4.2 Electric-circuit-based modeling

The steady-state operation of the BDFM is normally studied using a per-phase EEC. The operating limits,maximum torque capability and volt-ampere requirements for control of the CDFIM were investigated by applying the standard EEC shown in Fig.11(a), albeit with parameters referred to the rotor side[44]. Two additional constant shunt core loss resistances were employed to improve the EEC quality in [16], with emphasis being made on frequency constraints for synchronous operation, active-reactive power flow, and converter rating. In order to account for the influence of core losses more accurately and to make the entire model realistic, variable iron loss resistances were added to both stator and rotor sides[45].

Fig.10 The classification of the BDFMs modeling methods

Fig.11 EECs of BDFMs with rotor windings and parameters referred to the PW side(note: resistances/inductances crossed by red arrows are variable)

The standard EEC was also conceptually developed for the steady-state analysis of the BDFIMs by analogy to the conventional one for IMs[46]as depicted in Fig.11(a).The logic behind this was based on the perception that the BDFIMs can be functionally treated as two cascaded IMs built in the same frame. Considering that the BDFIM usually has a small rotor resistance and operates at relatively large slip frequency, the EEC can be simplified to that in Fig.11(b)[47]. The standard EEC can be further improved by integrating speed-dependent resistances in parallel with the PW and CW magnetizing branches to properly take core losses into consideration[48]as illustrated in Fig.11(c). Voltage equations in phasor notation and the corresponding steady-state EEC have also been derived to study the asynchronous and doubly-fed synchronous operation of BDFRM[9].

_Exercise brief_. According to the passage on BDFM modeling above, what can be placed in parallel with the PW and CW magnetizing branches of the standard EEC to account for core losses?

_Data listing_.
| 155.85 | A | 158.49 | 153.28 | 7.24 ± 0.14 | 1.39 | Cl 77% |
| 157.62 | A | 160.66 | 154.63 | 8.37 ± 0.18 | 1.59 | Cl 85% |
| 157.99 | A | 161.00 | 155.01 | 8.32 ± 0.20 | 1.58 | Cl 80% |
| 159.89 | A | 162.20 | 157.61 | 6.37 ± 0.15 | 1.20 | Cl 63%, As 18% |
| 160.92 | A | 163.91 | 157.99 | 8.22 ± 0.18 | 1.53 | Cl 82% |
| 162.81 | A | 165.37 | 160.31 | 7.03 ± 0.14 | 1.30 | Cl 82% |
| 163.48 | A | 165.72 | 161.28 | 6.17 ± 0.13 | 1.13 | Cl 62%, As 23% |
| 165.10 | A | 167.17 | 163.08 | 5.68 ± 0.11 | 1.03 | Cl 75% |
| 165.55 | A | 168.07 | 163.09 | 6.92 ± 0.13 | 1.25 | Cl 82% |
| 167.06 | A | 169.65 | 164.51 | 7.13 ± 0.16 | 1.28 | Cl 77% |
| 167.45 | A | 169.67 | 165.24 | 6.14 ± 0.17 | 1.10 | Cl 70%, As 19% |
| 169.94 | A | 172.13 | 167.79 | 6.03 ± 0.12 | 1.06 | Cl 66%, As 22% |
| 171.00 | A | 174.14 | 167.91 | 8.66 ± 0.18 | 1.52 | Cl 90% |
| 172.45 | A | 174.57 | 170.36 | 5.85 ± 0.14 | 1.02 | Cl 64%, As 23% |
| 174.01 | A | 176.95 | 171.11 | 8.11 ± 0.18 | 1.40 | Cl 84% |
| 175.31 | A | 177.53 | 173.10 | 6.15 ± 0.17 | 1.05 | Cl 74% |
| 178.08 | A | 180.22 | 175.96 | 5.91 ± 0.14 | 1.00 | Cl 63%, As 25% |
| 178.64 | A | 181.72 | 175.61 | 8.48 ± 0.20 | 1.42 | Cl 81% |
| 181.44 | A | 184.18 | 178.74 | 7.54 ± 0.16 | 1.25 | Cl 73% |
| 181.91 | A | 184.83 | 179.03 | 8.06 ± 0.19 | 1.33 | Cl 84% |
| 182.95 | A | 185.42 | 180.53 | 6.78 ± 0.14 | 1.11 | Cl 60%, As 26% |
| 184.63 | A | 187.46 | 181.84 | 7.80 ± 0.18 | 1.27 | Cl 73%, As 16% |
| 185.27 | A | 188.51 | 182.09 | 8.92 ± 0.19 | 1.44 | Cl 81% |
| 186.99 | A | 190.09 | 183.94 | 8.55 ± 0.20 | 1.37 | Cl 89% |
| 188.06 | A | 191.05 | 185.08 | 8.29 ± 0.24 | 1.32 | Cl 81% |
| 188.71 | A | 191.79 | 185.66 | 8.52 ± 0.21 | 1.35 | Cl 88% |
| 189.49 | A | 192.61 | 186.43 | 8.58 ± 0.18 | 1.36 | Cl 86% |
| 191.12 | A | 194.11 | 188.16 | 8.26 ± 0.20 | 1.30 | Cl 85% |
| 192.40 | A | 194.43 | 190.38 | 5.62 ± 0.16 | 0.88 | Cl 35%, As 32%, Mg 30% |
| 192.92 | A | 195.52 | 190.35 | 7.18 ± 0.18 | 1.12 | Cl 80% |
| 193.85 | A | 196.96 | 190.77 | 8.59 ± 0.21 | 1.33 | Cl 88% |
| 196.40 | A | 199.53 | 193.30 | 8.65 ± 0.24 | 1.32 | Cl 86% |
| 200.12 | A | 203.60 | 196.72 | 9.56 ± 0.18 | 1.43 | Cl 91% |
| 202.18 | A | 204.54 | 199.84 | 6.53 ± 0.17 | 0.97 | Mg 49%, Cl 24%, As 24% |
| 202.74 | A | 205.90 | 199.62 | 8.72 ± 0.19 | 1.29 | Cl 81% |
| 204.61 | A | 207.71 | 201.56 | 8.54 ± 0.19 | 1.25 | Cl 85% |
| 206.94 | A | 210.27 | 203.66 | 9.18 ± 0.21 | 1.33 | Cl 85% |
| 210.24 | A | 213.09 | 207.41 | 7.89 ± 0.20 | 1.13 | Cl 66%, Mg 17% |
| 213.04 | A | 215.74 | 210.38 | 7.45 ± 0.19 | 1.05 | Cl 42%, Mg 30%, As 23% |
| 215.90 | A | 218.75 | 213.07 | 7.90 ± 0.21 | 1.10 | Cl 67%, Mg 18% |
| 217.83 | A | 220.37 | 215.31 | 7.02 ± 0.18 | 0.97 | Mg 72% |
| 227.83 | A | 230.56 | 225.13 | 7.54 ± 0.20 | 0.99 | Mg 62%, Cl 24% |
| 232.11 | A | 233.61 | 230.63 | 4.14 ± 0.12 | 0.54 | Mg 75%, As 21% |
| 234.81 | A | 235.92 | 233.68 | 3.12 ± 0.12 | 0.40 | Mg 60%, As 28% |
| 244.26 | A | 247.68 | 240.86 | 9.48 ± 0.26 | 1.16 | Mg 71%, As 26% |
| 251.08 | A | 254.00 | 248.17 | 8.09 ± 0.24 | 0.97 | Mg 71%, As 23% |
| 264.63 | A | 267.31 | 261.93 | 7.47 ± 0.25 | 0.85 | Mg 73%, As 19% |
| 276.23 | A | 278.15 | 274.31 | 5.33 ± 0.16 | 0.58 | Mg 76%, As 19% |
| 283.30 | A | 286.08 | 280.51 | 7.72 ± 0.25 | 0.82 | Mg 74%, As 18% |
| 287.15 | A | 289.71 | 284.59 | 7.11 ± 0.22 | 0.74 | Mg 76%, As 15% |
| 290.95 | A | 293.94 | 287.92 | 8.36 ± 0.33 | 0.86 | Mg 74% |
| 302.76 | A | 305.71 | 299.79 | 8.23 ± 0.26 | 0.82 | Mg 73% |
| 312.79 | A | 315.57 | 309.95 | 7.80 ± 0.33 | 0.75 | Mg 49%, Be 27%, Cl 21% |
| 315.53 | A | 317.73 | 313.31 | 6.14 ± 0.21 | 0.58 | Be 46%, Mg 35% |
| 324.25 | A | 327.16 | 321.35 | 8.08 ± 0.22 | 0.75 | Mg 74% |
| 327.44 | A | 330.19 | 324.55 | 7.84 ± 0.43 | 0.72 | Mg 76%, Cl 21% |
| 335.06 | A | 338.44 | 331.48 | 9.66 ± 0.56 | 0.87 | Mg 75%, Cl 18% |
| 344.12 | A | 347.38 | 340.78 | 9.16 ± 0.38 | 0.80 | Mg 72%, Cl 22% |
| 357.56 | A | 359.24 | 355.91 | 4.63 ± 0.10 | 0.39 | Be 82% |
| 361.97 | A | 365.71 | 358.18 | 10.46 ± 0.39 | 0.87 | Mg 68%, Cl 19% |
| 372.09 | A | 375.32 | 368.79 | 9.07 ± 0.38 | 0.73 | Mg 75%, Cl 23% |
| 457.13 | A | 460.62 | 453.62 | 9.72 ± 0.33 | 0.64 | Be 93%; stretches Be–As |
| 505.82 | A | 510.99 | 500.68 | 14.31 ± 0.39 | 0.85 | Be 91%; stretches Be–As |
| 544.06 | A | 546.54 | 541.52 | 6.97 ± 0.29 | 0.38 | Be 91%; stretches Be–As |
| 654.25 | A | 660.23 | 648.21 | 16.68 ± 0.57 | 0.76 | Be 96%; stretches Be–As |

The slope with pressure (top) and the Grüneisen parameter (bottom) of each mode at Γ of polymorph F1 of Ba12Mg7Be2As6Cl24. An error bar is half the difference between the slopes from squeezing and from stretching.

The error bars are numerical, and rounded up. They leave out the functional's own error, which is usually the larger, and all effects of temperature.

```
Our DFT code, r²SCAN+rVV10, the forces in the squeezed cell: 51 atoms (P1 at rest), 3×2×2 k-points, 500 eV, 4 s (median of 307 runs) on one NVIDIA H100 GPU
Our DFT code, r²SCAN+rVV10, the forces in the stretched cell: 51 atoms (P1 at rest), 3×2×2 k-points, 500 eV, 4 s (median of 307 runs) on one NVIDIA H100 GPU
```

_Solution to this exercise_. Speed-dependent resistances.